Sounds great?  Sounds ambitious? Sounds like it’s going to drive the neighbors up the wall.

Well, if you take that, throw in that half the family are unemployed and can’t afford the party, and then scale it up to a whole country, you have the London Olympics.

The GLORIOUS London Olympics.

I’m sure that when the Olympics finally arrive, it’s going to be absolutely fabulous.  Shiny new stadiums, beautiful parks, improved stations, a whole legacy for our children.  A boost to our economy, and all the other bullshit that our government peddles on a daily basis.

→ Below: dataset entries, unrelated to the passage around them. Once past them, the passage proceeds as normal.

DFT results

clean Si(001)-2×1 with rebonded SB steps, reaction SiCl2(g) → SiCl2* (addition to dangling bonds; the Si atom bridges the two sites) at the two atoms of the upper terrace's last dimer (bare Si and bare Si), 4.73 nm² cell
functional: r2SCAN+rVV10
remark: the steps were kept buckled, though a level form with spins is lower in some methods
zero-point correction to the reaction energy (from the separated reactants to the product): 0.07 eV

unpassivated β-Si3N4 (0001) surface, etch step SOCl2(g) → Cl (on 1 Si) + SOCl (on 1 N and 1 Si) (SOCl2 breaking its S-Cl bond), A_cell = 1.50 nm²
functional: r2SCAN+rVV10
remark: the surface is metastable, as it has a lower form
zero-point correction to the reaction energy (from the separated reactants to the product): 0.07 eV

otherwise H-covered Si(001)-2×1, reaction BH2* + H* → BH* + H2(g) (elimination from an adsorbed fragment; the group's H leaves with the other site's H) at neighbouring atoms of two dimers in one row (Ge-BH2 and Ge-H), 2.36 nm² cell
functional: r2SCAN+rVV10
remark: other bonds change too; the path's product lies well above the lowest; the surface rearranged as it relaxed
zero-point correction to the reaction energy (to the separated products): -0.19 eV

clean ZrN(100), etch step SF6(g) → 2 F (each on 1 Zr) + SF4 (on 1 Zr), where the SF4 is held only through its F, with no bond from its S to the surface (SF6 breaking its S-F bond), 1.36 nm² slab cell
functional: r2SCAN+rVV10
remark: its electronic state is in doubt
zero-point correction to the reaction energy (from the separated reactants to the product): -0.13 eV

Computed values

[PBEsol on r²SCAN+rVV10 geometries] freestanding (001)-oriented HfO2 thin film 6 cation layers thick, cut from the ferroelectric orthorhombic Pca2_1 phase, polar along c, 1×2 in-plane supercell, 2 ion pairs adsorbed (OH⁻ on the positive side, H⁺ on the negative side), 2 substitutional neodymium on hafnium sites and 1 oxygen vacancy per 52 Å² supercell, dopants in the cation plane nearest the negative polar surface (remark: not checked against measurements): solution energy (taking up hexagonal Nd2O3 and giving off monoclinic HfO2) = -0.602 eV per Nd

But at the moment, we have the house being tidies, but we’re not allowed to walk on the new carpets.

Here’s an example:
As I’m a wannabe ex fatty (okay, I AM fat) I decided to dust off my super slick folding bike, and start cycling part of my way to work.  My route takes me through some of the greatest and most famous parts of the city.  As some people reading this might not be uber familiar with London, I’ll try to treat you to some descriptions of the landmarks I pass daily.

So welcome to this micro guide to London, home of the Queen, the Kebab, and the core blimee cocknee spara.

In the morning I cycle down Abbey Road, and over the crossing made famous by the Beetles on the album cover of the same name, through the middle of hyde park, which is like central park, only with more statues, history, and slightly less rules. I then take a right, past the Royal Albert Hall , Kensington Palace (home of many of the poorer royals), down Kensington High Street, and to work.

My homeward bound journey, which takes me back across London to my station of choice, takes me back down Kensington high street, through the park, to hyde park corner, which is holds a pointless huge arch, down the Mall to Buckingham palace (home of the Queen, gawd bless her governor), past the houses of parliament, Big Ben, red telephone boxes, soldiers in big fuzzy hats,  the London Eye (a big ferris wheel that can only spin at 3 revolutions per hour – hold onto your hats now), past waterloo (NOT the site of the famous battle) and to Blackfriars station.  So called because it used to be the home of Monks who burnt the chips – absolutely true!

Good route huh?  Even if you aren’t familiar with the route, it’s still a decent itinerary for your next trip to Europe.

But here’s the rub.  For a cyclist, nearly (but not quite) all the route has either had the available cycle paths closed, or in the case of the parks, swamped by pratts on hired bike – don’t get me started on Boris Bikes.

Why?  For the Olympics of course!

And for what, a games much of which is paid for by us, the public.  But with over half the tickets going to commercial sponsors, and we.. Okay, I, haven’t even been able to get tickets.

We can’t travel to work, as the public transport system is being swamped by visitors – whoopee for tourism!

We can’t cycle, as the roads will be congested and cycle lanes closed.

Many of the major roads will be allocated VIP lanes, which we can’t drive OR CYCLE down.  I will mind you (naughty me) but I mus’n’t.

And the bus drivers are threatening to strike.

The Olympics are good for the country?  Possibly.
The Olympics are good for Londoners?  Certainly not!

I’ll tell you one thing however, I do agree that they’re good for tourism.  I have friends in the States who actually managed to get tickets.  I didn’t, I only live here., I couldn’t get squat.  But our friends in Washington DC did fine!

So I’ve given up.  I’m taking my family on holiday, and my American friends can have my house for the two weeks.